Monday, 2 September 2013

Obedience

My thoughts on this are kinda forming as I type them, so don't expect anything terribly polished and coherent. It is, oddly, very emotional.  Very.
  I read Psalm 119 the other day.  The one we Sunday school children would joke about being asked to memorize.  Because it was way too long.  
  We had to memorize chunks of the bible.  Whole short chapters and such.  We had to do that, and we didn't mind.  But some memory tasks would have been too hard.  Like memorizing Psalm 119.  I'm sure someone somewhere did it.  But that would have been pretty impressive.  It's pages long.
  My problem with Psalm 119 the other day, though (and I did have a problem with it) wasn't that it was too long.  It was that I was reading it in the ESV translation, and it kept saying stuff about "rules."  The KJV tends more toward words like "statutes."  And "Rules" was a word that brought back my childhood all too vividly and made me unable to read it properly.  Rules.  Church rules.  No Star Wars figures.  No television or movies. No running, swimming, sports, games or novels on Sunday.  No sneakers or jeans, shirts with stripes, pictures or patterns on them, worn to Thursday night bible study.  Church five times a week no matter what.  No being alone anywhere with a girl.  Avoiding "every appearance of evil." (which should have been translated "every form/guise of evil", limiting it only to things that actually were evil, rather than anything the person in the church with the dirtiest mind could imagine being a tiny bit evil.)  Because we "generated" our own rules, as kids.  We knew what would be a rule, and we came up with it in advance.  If we didn't, we were still punished. It was pretty easy.  Rules were there to limit happiness.  To bridle and stamp out unbridled joy.
  So the other day I had to think about Psalm 119.  It was all "You've got the best rules.  I love your rules, so bless me.  The wicked people don't love them like I do, so kill 'em.  You've got the best rules.  Really."
  I saw some stuff on the Brethren Believers Uncensored Facebook forum about obedience.  Asked Mark and Dave stuff about Psalm 119.  And I'm still thinking about it a bit.

Rules
Unlike in my church, the rules, laws, statutes, commandments, instruction, teaching, decrees and "ways" of God weren't written to primarily deal merely with how things looked.  They weren't followed to make people fit in at church.  They weren't followed to "be a good testimony" to people looking on, for the benefit of grouchy, old folk at church with hearts two sizes too small, who'd be lucky to spell "love" correctly, as it was a four-letter word.  The rules God passed on were very different.
  The family rules, the church rules, were legion.  Limitless.  Any new freedom or technology or entertainment sensation spawned a whole new clutch of them.  And they were ones you had to "just know."  It wasn't like church people were willing to write them down, and certainly not discuss them.  I tried.  These rules added up to something.  They created an entire church lifestyle.  And it was a life "style."  Made you look and behave a certain identifiable way.  And the rules were accomplishing something no one was really willing to admit: they were to keep us from embarrassing our family and church by not looking as pious as other parents' and churches' kids.  
  I mean, one guy wasn't allowed to join our church because he was having trouble paying his alimony.  He was trying to pay it, but he warned us that he couldn't always pay it.  And we shut him out when he wanted to worship God, as this would be "unseemly."  Translation: it would make the church look bad.  We wanted no part of that.  So we shut the door on him.  He wasn't breaking a rule (she'd divorced him).  He was doing what he could.  But he was a threat to how we looked.  We were trying to look "seemly."  Not that we actually were, judging by how we treated others, and what our motives were. It was all about competitively looking good.  Like the Miss America Pageant, only more superficial and less spiritual.  With no talent portion.

■ ■ ■

*Task to carry out*.
Use the blog post on obedience to answer these.
(a) In which translation was the writer reading Psalm 119?
(b) On which Facebook forum did the writer see some stuff about obedience?
(c) What was the man who wasn't allowed to join the church having trouble paying?

■ ■ ■

DFT results

WC predicts that N substituting for O (site 1 of 3) in Ga₂O₄Sn [Ama2] (1 out of 24) has a net spin moment of the cell of 1 μB and a largest spin moment on one atom of 0.344 μB.
DFT-PBEsol gives a neutral vacant Ga site (next to 3 As and 1 P) in AlAs₃Ga₃P [P3m1] (periodic cell with 32 atoms) (remark: doubtful: the moment doesn't fit the electron count, so bands are partly filled on this k-mesh) a net spin moment of the cell of 0.886 μB and a largest spin moment on one atom of 0.241 μB.
r2SCAN-L gives Ca substituting for Nb in LiNbO2 [P63/mmc] (1 in 8) (remark: doubtful: the moment doesn't fit the electron count, so bands are partly filled on this k-mesh) a net spin moment of the cell of 2.894 μB and a largest spin moment on one atom of 0.566 μB.
r2SCAN+rVV10 gives a neutral Sc-on-Cu antisite in Ba₃Cu₂O₅S₂Sc₂ [I4/mmm] (periodic cell with 28 atoms) (remark: doubtful: the moment doesn't fit the electron count, so bands are partly filled on this k-mesh) a net spin moment of the cell of 0.632 μB and a largest spin moment on one atom of 0.328 μB.
LDA+U gives a neutral K vacancy in K2NaCoN6O12 [Fm-3] (44-atom cell) a net spin moment of the cell of 0.997 μB and a largest spin moment on one atom of 0.039 μB.
r2SCAN+D3(BJ) gives a neutral vacant O site (3-fold site) in BaO₈S₂V [R3̄] (periodic cell with 36 atoms) a net spin moment of the cell of 9 μB and a largest spin moment on one atom of 2.419 μB.
DFT-r2SCAN predicts that Ge substituting for S (site 4 of 5) in ZnS [Cm] (1 in 20) (remark: doubtful) has a net spin moment of the cell of 0.222 μB and a largest spin moment on one atom of 0.054 μB.
DFT-PBEsol gives Sc substituting for Ca in CaF₄Pd [I4/mcm] (1 out of 4) (remark: doubtful: the moment doesn't fit the electron count, so bands are partly filled on this k-mesh) a net spin moment of the cell of 0.875 μB and a largest spin moment on one atom of 0.202 μB.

■ ■ ■

*Output of the exercise*.
(a) The ESV translation.
(b) The Brethren Believers Uncensored Facebook forum.
(c) His alimony.